3.2 Comparison of Model to Measurements

The model simulations shown include the magnetic field effects as described above. Figure 6 displays the measurement, model simulation, and normalized differences (model − measurement)/measurement) for the 19 December 07:22 case from Figure 2, where that time-tag corresponds to the end of the northern hemisphere scan and the start of the southern hemisphere scan, that is, the midpoint of the two scans. However, for these simulations, the model was run twice, for the northern hemisphere at 07:13 and for the southern hemisphere at 07:25, to account for the 12-min lag between scans and to align the model time with the approximate location of the terminator, where the emission rate is changing rapidly. The 3 × 3 median filter was applied to the observation, as above, and regions where the observed brightness was less than 2 R were excluded from the difference plot (set to zero difference), for clarity, since measurements below that threshold are not considered statistically significant.

The overall morphology of the simulated 1356 emission is similar to the observations, although the model appears to be a little low in the sunlit region, and yields a small amount of southern hemisphere recombination nightglow (based in this case on International Reference Ionosphere for the ambient ionosphere) that is not detectable in the observations, other than on the limb. Also, note again that there is no auroral excitation included in these model runs. The shape of the conjugate photoelectron excitation region is captured with good fidelity, but there is a significant discrepancy in the northwest area of the subauroral region near 60° magnetic latitude, which is an “L shell” of ~4, where the model overestimates observed airglow.

Model LBH emissions are in good agreement with observations in the sunlit region. The model predicts very weak conjugate excitation of LBH as well, although the electrons encounter a predominantly atomic oxygen atmosphere. LBH emissions are insignificant in observations of the conjugate photoelectron region. There are some patchy LBH spots near midlatitudes at night that are not seen in the model; since these have no geographic or geomagnetic consistency, and are just a few Rayleighs at most, they are attributed to detector noise rather than geophysical emissions. There is also a small “fringe” at the night edge of the terminator in the difference plots, where the emission is also very low, and any slight error could account for the discrepancy. Possible candidates are the simulation virtual time, solar illumination calculation, or layer height. This does not appear to be a problem in the 1356 differences, where the terminators are not as sharp.

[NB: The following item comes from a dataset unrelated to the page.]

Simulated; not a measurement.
{"material": "amorphous Al₀.₆Si₀.₄O₁.₂₄N₀.₃₁ on 4H-SiC", "family": "amorphous insulators on GaN and silicon carbide", "design": {"channel": "4H-SiC", "host": "Al", "guest": "Si", "share": 0.4, "nitrogen": 0.2}, "what": "one periodic stack of amorphous Al₀.₆Si₀.₄O₁.₂₄N₀.₃₁ and 4H-SiC(0001), with two interfaces", "formula": "Al27C120H24N15O66Si138", "method": "Quenched from the melt with the learned potential PET-MAD, and partly relaxed in r²SCAN with the channel's inner planes held. The barriers use this stack's line-up, HSE06 edges for the channel, and dielectric-dependent PBE0 edges for the vibrating glass. The channel is two mirrored halves, whose backs are capped with hydrogen and face each other across a gap.", "check_against_measurements": {"summary": "Barriers for holes were compared with 18 photoemission values from three groups, mostly of simple oxides on GaN. A change of insulator within one group's values was 0.63 eV off, against 1.03 eV for predicting no change, but among the metal oxides alone it was hardly better than predicting no change. Barriers for electrons failed the same check (1.6 eV off, no better than no change), and oxynitrides, the interface's own dipole and the other properties are unchecked.", "properties": {"barrier for holes": {"bar": "missed, with an error in a change of 0.63 eV, where 0.5 was allowed and predicting no change gives 1.03", "least_change_taken_as_resolved": "0.65 eV"}}, "failed": {"barrier for electrons": "an error in a change of 1.63 eV, against a bar of 0.50 and 1.60 for predicting no change"}}, "known_limit": "Against 12 measured cases on GaN and SiC, ten of this method's conduction edges were within about 0.8 eV, as often high as low. MgO's was about 3 eV too low, and that of an oxide of Al and Ti 1.5 eV too high. So a change in the barrier for electrons between insulators was no better than predicting none.", "caveats": ["By our own rule, a cell is partly crystallised if its cations' strongest Bragg peak is over half a perfect crystal's. Glassy ones have 0.15 to 0.4 of it, and some lie between.", "The hybrid's gaps of these glasses can miss those of real films by about 2 eV either way. Silica's is 9.9 eV against a measured 8.9 (Afanas'ev and Stesmans, 2000), and MgO's barriers on GaN are 2.3 eV for holes and 0.1 for electrons, against a measured 1.2 and 2.8 (Supardan and colleagues, 2019)."], "against_photoemission": "This very pair wasn't compared. In the check's Al₂O₃ on 4H-SiC, the insulator's conduction edge over the channel's valence edge is 0.82 eV below one group's measured value, and the barrier for holes is 0.71 eV above one group's measured value. Nitrogen moves the valence edge, and this design may miss by another amount.", "quench_ps": 13.8, "partly_crystallised": false, "strongest_bragg_peak_of_the_cations": 0.316, "barriers_ev": {"electrons": 1.835, "holes": 1.698}, "r2scan_gap_at_one_k_point_ev": 1.683, "largest_force_left_ev_angstrom": 0.111, "structure_from_learned_potential": {"lattice_angstrom": [[9.228, 5.328, 0.0], [-9.228, 5.328, 0.0], [0.0, 0.0, 44.731]], "sites_fractional": [["Si", 0.9996, 0.504, 0.614], ["Si", 0.171, 0.8431, 0.6135], ["Si", 0.9965, 0.9985, 0.6108], ["Si", 0.1717, 0.3379, 0.6128], ["Si", 0.3426, 0.6775, 0.6168], ["Si", 0.3344, 0.1712, 0.6113], ["Si", 0.5012, 0.501, 0.6115], ["Si", 0.6707, 0.837, 0.6122], ["Si", 0.5098, 0.0106, 0.6125], ["Si", 0.6691, 0.3345, 0.6113], ["Si", 0.8342, 0.6659, 0.6115], ["Si", 0.8404, 0.1675, 0.612], ["C", 0.1707, 0.6723, 0.602], ["C", 0.338, 0.005, 0.5992], ["C", 0.1655, 0.1673, 0.5984], ["C", 0.3363, 0.5075, 0.5993], ["C", 0.5035, 0.8392, 0.5996], ["C", 0.5014, 0.3345, 0.5976], ["C", 0.6684, 0.6677, 0.599], ["C", 0.8348, 0.0008, 0.5966], ["C", 0.6742, 0.1712, 0.5978], ["C", 0.835, 0.502, 0.5978], ["C", 0.0013, 0.8335, 0.5985], ["C", 0.0051, 0.3397, 0.5999], ["Si", 0.1678, 0.6675, 0.5576], ["Si", 0.3341, 0.0007, 0.5564], ["Si", 0.1662, 0.1669, 0.5561], ["Si", 0.3336, 0.5021, 0.5568], ["Si", 0.5002, 0.8341, 0.5569], ["Si", 0.5001, 0.3333, 0.5558], ["Si", 0.6668, 0.6667, 0.5563], ["Si", 0.8333, 0.0001, 0.5555], ["Si", 0.6679, 0.167, 0.556], ["Si", 0.8336, 0.5001, 0.5559], ["Si", 0.0001, 0.8329, 0.556], ["Si", 0.001, 0.3348, 0.5568], ["C", 0.1667, 0.5, 0.5424], ["C", 0.3333, 0.8333, 0.5424], ["C", 0.1667, 1.0, 0.5424], ["C", 0.3333, 0.3333, 0.5424], ["C", 0.5, 0.6667, 0.5424], ["C", 0.5, 0.1667, 0.5424], ["C", 0.6667, 0.5, 0.5424], ["C", 0.8333, 0.8333, 0.5424], ["C", 0.6667, 1.0, 0.5424], ["C", 0.8333, 0.3333, 0.5424], ["C", 0.0, 0.6667, 0.5424], ["C", 0.0, 0.1667, 0.5424], ["Si", 0.1667, 0.5, 0.5001], ["Si", 0.3333, 0.8333, 0.5001], ["Si", 0.1667, 1.0, 0.5001], ["Si", 0.3333, 0.3333, 0.5001], ["Si", 0.5, 0.6667, 0.5001], ["Si", 0.5, 0.1667, 0.5001], ["Si", 0.6667, 0.5, 0.5001], ["Si", 0.8333, 0.8333, 0.5001], ["Si", 0.6667, 1.0, 0.5001], ["Si", 0.8333, 0.3333, 0.5001], ["Si", 0.0, 0.6667, 0.5001], ["Si", 0.0, 0.1667, 0.5001], ["C", 0.1667, 0.6667, 0.486], ["C", 0.3333, 0.0, 0.486], ["C", 0.1667, 0.1667, 0.486], ["C", 0.3333, 0.5, 0.486], ["C", 0.5, 0.8333, 0.486], ["C", 0.5, 0.3333, 0.486], ["C", 0.6667, 0.6667, 0.486], ["C", 0.8333, 0.0, 0.486], ["C", 0.6667, 0.1667, 0.486], ["C", 0.8333, 0.5, 0.486], ["C", 0.0, 0.8333, 0.486], ["C", 0.0, 0.3333, 0.486], ["Si", 0.1667, 0.6667, 0.4438], ["Si", 0.3333, 0.0, 0.4438], ["Si", 0.1667, 0.1667, 0.4438], ["Si", 0.3333, 0.5, 0.4438], ["Si", 0.5, 0.8333, 0.4438], ["Si", 0.5, 0.3333, 0.4438], ["Si", 0.6667, 0.6667, 0.4438], ["Si", 0.8333, 0.0, 0.4438], ["Si", 0.6667, 0.1667, 0.4438], ["Si", 0.8333, 0.5, 0.4438], ["Si", 0.0, 0.8333, 0.4438], ["Si", 0.0, 0.3333, 0.4438], ["C", 1.0, 0.5, 0.4298], ["C", 0.1667, 0.8333, 0.4298], ["C", 0.0, 0.0, 0.4298], ["C", 0.1667, 0.3333, 0.4298], ["C", 0.3333, 0.6667, 0.4298], ["C", 0.3333, 0.1667, 0.4298], ["C", 0.5, 0.5, 0.4298], ["C", 0.6667, 0.8333, 0.4298], ["C", 0.5, 1.0, 0.4298], ["C", 0.6667, 0.3333, 0.4298], ["C", 0.8333, 0.6667, 0.4298], ["C", 0.8333, 0.1667, 0.4298], ["Si", 1.0, 0.5, 0.3875], ["Si", 0.1667, 0.8333, 0.3875], ["Si", 0.0, 0.0, 0.3875], ["Si", 0.1667, 0.3333, 0.3875], ["Si", 0.3333, 0.6667, 0.3875], ["Si", 0.3333, 0.1667, 0.3875], ["Si", 0.5, 0.5, 0.3875], ["Si", 0.6667, 0.8333, 0.3875], ["Si", 0.5, 1.0, 0.3875], ["Si", 0.6667, 0.3333, 0.3875], ["Si", 0.8333, 0.6667, 0.3875], ["Si", 0.8333, 0.1667, 0.3875], ["C", 0.1667, 0.6667, 0.3734], ["C", 0.3333, 0.0, 0.3734], ["C", 0.1667, 0.1667, 0.3734], ["C", 0.3333, 0.5, 0.3734], ["C", 0.5, 0.8333, 0.3734], ["C", 0.5, 0.3333, 0.3734], ["C", 0.6667, 0.6667, 0.3734], ["C", 0.8333, 0.0, 0.3734], ["C", 0.6667, 0.1667, 0.3734], ["C", 0.8333, 0.5, 0.3734], ["C", 0.0, 0.8333, 0.3734], ["C", 0.0, 0.3333, 0.3734], ["H", 0.1667, 0.6667, 0.3495], ["H", 0.3333, 0.0, 0.3495], ["H", 0.1667, 0.1667, 0.3495], ["H", 0.3333, 0.5, 0.3495], ["H", 0.5, 0.8333, 0.3495], ["H", 0.5, 0.3333, 0.3495], ["H", 0.6667, 0.6667, 0.3495], ["H", 0.8333, 0.0, 0.3495], ["H", 0.6667, 0.1667, 0.3495], ["H", 0.8333, 0.5, 0.3495], 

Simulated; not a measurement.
{"molecule": "GeMe4", "what": "How tetramethylgermane ionises, takes up an electron and breaks into ions, in the gas", "formula": "C4H12Ge", "ligands": {"Me": "methyl"}, "about": "Each species is calculated as one molecule in vacuum, in its lowest form found. Molecules are chosen to fill series, and some have never been made.", "series": ["The ions of MMe4, in the gas", "The ions of GeMe3X, in the gas", "The ions of GeX4, in the gas", "The ions of GeH₄₋ₙMeₙ, in the gas", "The ions of GeMeₙ, in the gas", "The ions of GeMe₄₋ₙEtₙ, in the gas", "The ions of GeMe₄₋ₙ(vinyl)ₙ, in the gas", "The ions of GeMe₄₋ₙ(SiH3)ₙ, in the gas", "The ions of GeMe₄₋ₙFₙ, in the gas", "The ions of GeMe₄₋ₙClₙ, in the gas", "The ions of GeMe₄₋ₙBrₙ, in the gas", "The ions of GeMe₄₋ₙIₙ, in the gas", "The ions of GeMe₄₋ₙ(NCO)ₙ, in the gas", "The ions of GeMe₄₋ₙ(NH2)ₙ, in the gas", "The ions of GeMe₄₋ₙ(NHMe)ₙ, in the gas", "The ions of GeMe₄₋ₙ(NMe2)ₙ, in the gas", "The ions of GeMe₄₋ₙ(OH)ₙ, in the gas", "The ions of GeMe₄₋ₙ(OMe)ₙ, in the gas", "The ions of GeMe₄₋ₙ(SMe)ₙ, in the gas", "Ions by the loss of Me from MMe4, in the gas", "Ions by the loss of Me from GeMe3X, in the gas", "Ions by the loss of X from GeMe3X, in the gas", "Ions by the loss of X from GeX4, in the gas", "Ions by the loss of Me from GeH₄₋ₙMeₙ, in the gas", "Ions by the loss of Me from GeMeₙ, in the gas", "Ions by the loss of Me from GeMe₄₋ₙFₙ, in the gas", "Ions by the loss of Me from GeMe₄₋ₙClₙ, in the gas", "Ions by the loss of Me from GeMe₄₋ₙBrₙ, in the gas", "Ions by the loss of Me from GeMe₄₋ₙIₙ, in the gas", "Ions by the loss of Me from GeMe₄₋ₙ(NH2)ₙ, in the gas", "Ions by the loss of Me from GeMe₄₋ₙ(OH)ₙ, in the gas", "Ions by the loss of Me from GeMe₄₋ₙ(OMe)ₙ, in the gas"], "method": {"program": "PySCF 2.15.1, with density fitting. Our own code converges most of its orbitals, by direct minimisation, moves the atoms, and does some of its sums in a faster order.", "structures": "Relaxed in ωB97X-D3(BJ) and def2-TZVP (def2-SVP on C and H past 12 atoms), with core potentials beyond Kr, and with diffuse s and p functions for an anion. Differences of its forces gave the harmonic vibrations.", "search": "A neutral's shapes, conformers and spins were searched with the learned potential OrbMol-v2, and then with DFT. Each ion was relaxed in its likely spins, first in def2-SVP, from the neutral's structure, from forms that the potential proposed and, with up to 8 atoms, from stretched and bent ones. It's the lowest form that any start reached, even if its bonds changed. Other isomers weren't searched for, and may lie lower.", "energies": "Differences of single points on those structures, with all electrons and scalar relativity (X2C), in x2c-TZVPPall with diffuse s, p and d functions (on H, x2c-TZVPall with a diffuse s). Each electronic state is the lowest found in ωB97X-D3(BJ), and the other methods start from it. Open shells are unrestricted, and so is a singlet where that was found to lower it. The main method is ωB97M-V, whose VV10 term is added after convergence, and B2GP-PLYP is a double hybrid. Each species has the spin that is lowest in ωB97M-V, unless all three other functionals put another lower. PBE0, and r²SCAN more so, tend to spread a hole or an extra electron too widely, which makes such ions too stable. An anion counts only if it holds its electron, in ωB97M-V and at its own structure, since the energy of one that doesn't depends on the basis.", "CCSD(T)": "On BHandHLYP's determinant of the same state, in x2c-QZVPPall with diffuse s to f functions (on H, x2c-TZVPPall with diffuse s and p). The empty orbitals are cut to the natural ones with fillings over about 10⁻⁴, and MP2 adds the rest. The valence is correlated, with the outer core of groups 1 to 12 and the filled d shell of groups 13 and 14. It isn't extrapolated to a complete basis.", "shared_terms": "Every method's value includes the same spin–orbit shift, from two-component X2C with Boettger's screening, in a split-valence basis, with 30% exact and 70% non-collinear Slater exchange, whose spin part is scaled where a transition metal's spin would otherwise change. In tests that scaling itself lowered a state by up to 0.14 eV (2% of an ionisation energy), and which states had it isn't recorded. The shift can also miss much of a degenerate level's lowering, which matters most in small radicals of heavy metals. Adiabatic values and thresholds are for 0 K, with the same unscaled zero-point energies. Vertical ones have none. An affinity is positive where the anion lies below the neutral.", "neutrals_whose_search_was_refined_in_PBE0-D3(BJ)_in_dft": ["GeMe4", "GeMe3", "CH3"]}, "checks_against_measurements": ["On 58 measured vertical ionisation energies of main-group molecules (all closed-shell, and mostly halides, hydrides and organics), ωB97M-V is off by a mean of 0.14 eV (1.3%), which passes the limit of 3% that was set beforehand, as do its trends. It had no case like this one, so this counts as unchecked.", "On 34 measured adiabatic ionisation energies of main-group molecules (mostly small hydrides, halides and alkyls, and none of Ga, In, Sn or Zn), ωB97M-V is off by a mean of 0.16 eV (1.6%), which passes the limit of 3% that was set beforehand, as do its trends. It had no case like this one, so this counts as unchecked.", "On 16 measured thresholds of dissociative ionisation (of halomethanes, three hydrides and three carbonyls), ωB97M-V is off by a mean of 0.25 eV (2.1%), which passes the limit of 3% that was set beforehand, as do its trends. It had no case like this one, so this counts as unchecked.", "Vertical affinities and the other thresholds have no check of their own."], "check_of_the_search": "120 of these molecules, of up to 25 atoms, were drawn at random and calculated again from other starts, with twice the search. Of 63 main-group ones, 59 kept their ionisation energies and adiabatic affinity within 0.05 eV (about 0.5% of an ionisation energy), and in 1 a value changed by over 0.2 eV or only one search found the ion. Of 57 with a transition metal, 54 kept their ionisation energies and adiabatic affinity within 0.05 eV (about 0.5% of an ionisation energy), and in none a value changed by over 0.2 eV or only one search found the ion.", "check_in_a_second_code": "Psi4 1.11 repeated ωB97M-V's single points for 56 small molecules drawn at random, from its own first guess and with no search for the electronic state. Of 99 adiabatic ionisation energies and affinities, 88 agree within 0.02 eV (about 0.2% of an ionisation energy, or 1% of an affinity), and 9 differ by over 0.1 eV. In 8 of those Psi4's total energies are the higher, as they would be if it stopped in a higher state. The median difference is 0.3 meV. ", "ionisation": {"vertical_ionisation_energy": {"eV": {"ωB97M-V": 10.07, "PBE0-D3(BJ)": 9.83, "r²SCAN-D4": 9.64, "B2GP-PLYP-D3(BJ)": 10.06, "CCSD(T)": 10.24}, "agreement": "They agree on its sign, and span 0.60 eV (6% of ωB97M-V's).", "of_which_eV": {"spin–orbit": -0.03}}, "adiabatic_ionisation_energy": {"eV": {"ωB97M-V": 8.99, "PBE0-D3(BJ)": 8.87, "r²SCAN-D4": 8.77, "B2GP-PLYP-D3(BJ)": 8.97, "CCSD(T)": 9.11}, "agreement": "They agree on its sign, and span 0.34 eV (4% of ωB97M-V's).", "of_which_eV": {"zero-point": -0.08, "spin–orbit": 0.0}}, "the_ion's_relaxation_from_the_neutral's_structure_in_ωB97M-V_eV": -1.04, "the_orbital_that_is_emptied_in_ωB97M-V": {"percent_on": {"C 2p": 67, "Ge 4p": 18, "H 1s": 10}, "rms_radius_Å": 2.0, "without_that_electron_it_is_a": "doublet"}}, "attachment": {"notes": ["At the neutral's structure, GeMe4⁻ isn't bound in these calculations, so no vertical affinity is given.", "No form of GeMe4⁻ was found that holds its electron and lies less than 1 eV above GeMe4, in ωB97X-D3(BJ) and without zero-point energy."]}, "breaking": {"a_threshold_is": "The least energy that an electron has to bring, for two parts at rest in their lowest forms. An ion can appear later than that, since no barrier or rate of breaking is calculated, and attachment happens only at the molecule's resonances, which aren't calculated either. A negative threshold means that the step gives out energy. To break a bond into neutrals or an ion pair, an electron usually has to excite the molecule first, which can take several eV more than the energy given. Only the breaks that are listed were calculated, and another, such as one within a ligand or the loss of H2 or HX, may need less.", "breaks": [{"parts": [{"species": "GeMe3", "name": "trimethylgermanium", "spins": {"GeMe3": "doublet", "GeMe3⁺": "singlet", "GeMe3⁻": "singlet"}, "in_ωB97M-V_eV": {"adiabatic ionisation energy": 6.23, "adiabatic electron affinity": 1.22}}, {"species": "CH3", "name": "methyl radical", "spins": {"CH3": "doublet", "CH3⁺": "singlet", "CH3⁻": "singlet"}, "in_ωB97M-V_eV": {"adiabatic ionisation energy": 9.74, "adiabatic electron affinity": 0.05}}], "thresholds": [{"bond dissociation energy at 0 K": "GeMe4 → GeMe3 + CH3", "eV": {"ωB97M-V": 3.44, "PBE0-D3(BJ)": 3.34, "r²SCAN-D4": 3.17, "B2GP-PLYP-D3(BJ)": 3.4, "CCSD(T)": 3.48}, "agreement": "They agree on its sign, and span 0.31 eV (9% of ωB97M-V's).", "of_which_eV": {"zero-point": -0.21, "spin–orbit": 0.0}}, {"dissociative ionisation": "e⁻ + GeMe4 → GeMe3⁺ + CH3 + 2 e⁻", "eV": {"ωB97M-V": 9.68, "PBE0-D3(BJ)": 9.61, "r²SCAN-D4": 9.53, "B2GP-PLYP-D3(BJ)": 9.65, "CCSD(T)": 9.81}, "agreement": "They agree on its sign, and span 0.28 eV (3% of ωB97M-V's).", "of_which_eV": {"zero-point": -0.21, "spin–orbit": 0.0}, "dissociation_energy_of_GeMe4⁺_into_these_in_ωB97M-V_eV": 0.69}, {"dissociative ionisation": "e⁻ + GeMe4 → GeMe3 + CH3⁺ + 2 e⁻", "eV": {"ωB97M-V": 13.18, "PBE0-D3(BJ)": 13.34, "r²SCAN-D4": 13.32, "B2GP-PLYP-D3(BJ)": 13.17, "CCSD(T)": 13.29}, "agreement": "They agree on its sign, and span 0.17 eV (1% of ωB97M-V's).", "of_which_eV": {"zero-point": -0.17, "spin–orbit": 0.0}, "dissociation_energy_of_GeMe4⁺_into_these_in_ωB97M-V_eV": 4.19}, {"dissociative attachment": "e⁻ + GeMe4 → GeMe3⁻ + CH3", "eV": {"ωB97M-V": 2.22, "PBE0-D3(BJ)": 2.24, "r²SCAN-D4": 2.04, "B2GP-PLYP-D3(BJ)": 2.24, "CCSD(T)": 2.22}, "agreement": "They agree on its sign, and span 0.20 eV (9% of ωB97M-V's).", "of_which_eV": {"zero-point": -0.28, "spin–orbit": 0.0}}, {"dissociative attachment": "e⁻ + GeMe4 → GeMe3 + CH3⁻", "eV": {"ωB97M-V": 3.39, "PBE0-D3(BJ)": 3.42, "r²SCAN-D4": 3.3, "B2GP-PLYP-D3(BJ)": 3.45, "CCSD(T)": 3.43}, "agreement": "They agree on its sign, and span 0.15 eV (4% of ωB97M-V's).", "of_which_eV": {"zero-point": -0.24, "spin–orbit": 0.0}}, {"ion pair": "e⁻ + GeMe4 → GeMe3⁺ + CH3⁻ + e⁻", "eV": {"ωB97M-V": 9.62, "PBE0-D3(BJ)": 9.68, "r²SCAN-D4": 9.66, "B2GP-PLYP-D3(BJ)": 9.7, "CCSD(T)": 9.75}, "agreement": "They agree on its sign, and span 0.13 eV (1% of ωB97M-V's).", "of_which_eV": {"zero-point": -0.24, "spin–orbit": 0.0}}]}], "notes": ["In ωB97M-V the lowest dissociative ionisation here is e⁻ + GeMe4 → GeMe3⁺ + CH3 + 2 e⁻, at 9.68 eV. It's the lowest in the other methods too.", "In ωB97M-V the lowest dissociative attachment here is e⁻ + GeMe4 → GeMe3⁻ + CH3, at 2.22 eV. It's the lowest in the other methods too."]}, "structures": [{"species": "GeMe4", "spin": "singlet", "in_ωB97X-D3(BJ)": {"parts": [{"part": "Ge", "count": 1, "Hirshfeld_charge_e": 0.4}, {"part": "Me", "count": 4, "distances_Å": {"Ge–C": 1.954}, "Hirshfeld_charge_e": -0.1}], "angles_degrees": {"C–Ge–C": [109, 110]}, "zero_point_energy_eV": 3.996, "atoms_Å": "Ge 0.000 0.000 0.000; C -0.847 -1.378 1.096; H -1.870 -1.583 0.743; H -0.904 -1.060 2.149; H -0.274 -2.318 1.052; C -1.044 1.649 0.106; H -1.102 2.007 1.146; H -0.584 2.441 -0.505; H -2.069 1.484 -0.259; C 1.810 0.333 0.657; H 1.788 0.674 1.704; H 2.307 1.109 0.054; H 2.417 -0.584 0.606; C 0.081 -0.602 -1.858; H -0.929 -0.796 -2.249; H 0.667 -1.531 -1.941; H 0.555 0.161 -2.494"}}, {"species": "GeMe4⁺", "spin": "doublet", "⟨S²⟩_in_ωB97M-V": 0.75, "starts_relaxed": {"by the learned potential": 18, "by DFT": 2}, "in_ωB97X-D3(BJ)": {"parts": [{"part": "Ge", "count": 1, "Hirshfeld_charge_e": 0.55, "Hirshfeld_spin": 0.17}, {"part": "Me", "count": 3, "distances_Å": {"Ge–C": 1.92}, "Hirshfeld_charge_e": 0.05, "Hirshfeld_spin": 0.04}, {"part": "Me", "count": 1, "distances_Å": {"Ge–C": 2.355}, "Hirshfeld_charge_e": 0.3, "Hirshfeld_spin": 0.71}], "angles_degrees": {"C–Ge–C": [98, 118]}, "zero_point_energy_eV": 3.915, "atoms_Å": "Ge 0.000 0.000 0.000; C -1.107 -1.058 1.157; H -2.126 -1.160 0.758; H -1.139 -0.644 2.175; H -0.657 -2.065 1.210; C -1.231 2.003 0.127; H -1.151 2.164 1.208; H -0.603 2.611 -0.533; H -2.180 1.624 -0.269; C 1.658 0.672 0.696; H 1.544 1.035 1.727; H 2.071 1.465 0.058; H 2.374 -0.169 0.705; C -0.145 -0.274 -1.894; H -1.191 -0.399 -2.205; H 0.398 -1.205 -2.133; H 0.322 0.547 -2.457"}}], "run_times": ["ωB97X-D3(BJ) relaxations of a neutral species, with its vibrations, and its single points in four functionals and with spin–orbit coupling, and its ions at that structure, its Hartree–Fock orbitals and its dipole in small fields, in PySCF (17 atoms): 497 s on 8 vCPUs (AMD EPYC).", "CCSD(T) in a quadruple-zeta basis, in PySCF, 9 runs (13 to 17 atoms): 97 to 1,693 s each on 16 vCPUs (AMD EPYC).", "search over the ions' shapes, conformers and spins, with the learned potential OrbMol-v2, 3 runs (4 to 17 atoms): 24 to 46 s each on 4 vCPUs (AMD EPYC).", "ωB97X-D3(BJ) relaxations of a cation, with its vibrations, and its single points in four functionals and with spin–orbit coupling, in PySCF (17 atoms): 374 s on 8 vCPUs (Intel Xeon).", "ωB97X-D3(BJ) relaxations of an anion, in PySCF (17 atoms): 154 s on 8 vCPUs (AMD EPYC).", "ωB97X-D3(BJ) relaxations of a neutral species, with its vibrations, and its single points in four functionals and with spin–orbit coupling, and its ions at that structure, its Hartree–Fock orbitals and its dipole in small fields, in PySCF, 2 runs (4 to 13 atoms): 35 to 501 s each on 4 vCPUs (AMD EPYC).", "ωB97X-D3(BJ) relaxations of a cation, with its vibrations, and its single points in four functionals and with spin–orbit coupling, in PySCF, 2 runs (4 to 13 atoms): 17 to 263 s each on 4 vCPUs (AMD EPYC).", "ωB97X-D3(BJ) relaxations of an anion, with its vibrations, and its single points in four functionals and with spin–orbit coupling, in PySCF, 2 runs (4 to 13 atoms): 29 to 331 s each on 4 vCPUs (AMD EPYC).", "CCSD(T) in a quadruple-zeta basis, in PySCF, 3 runs (4 atoms): 9 to 14 s each on 4 vCPUs (AMD EPYC)."]}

In order to be more quantitative with these model-data comparisons, line plots of zonal variations through the observed and simulated images, at ±30° latitude, were extracted. Results for the December solstice case are displayed in Figure 7. These confirm that the model 1356 emission is slightly lower than observed in the sunlit region, particularly in the southern (summer) hemisphere, with fairly consistent variation with solar zenith angle. Although within the current calibration uncertainty, this could also be due to seasonal/hemispherical variation in thermospheric composition that is only partially captured by the NRLMSISE-00 model atmosphere that underlies these airglow simulations. The terminator decay and conjugate excitation region are in good agreement. The LBH curves show excellent agreement except for right at the terminator, as seen in the images, but the discrepancy is only significant below ~20 R, or about 2 R per band, which may be falling below the observational threshold.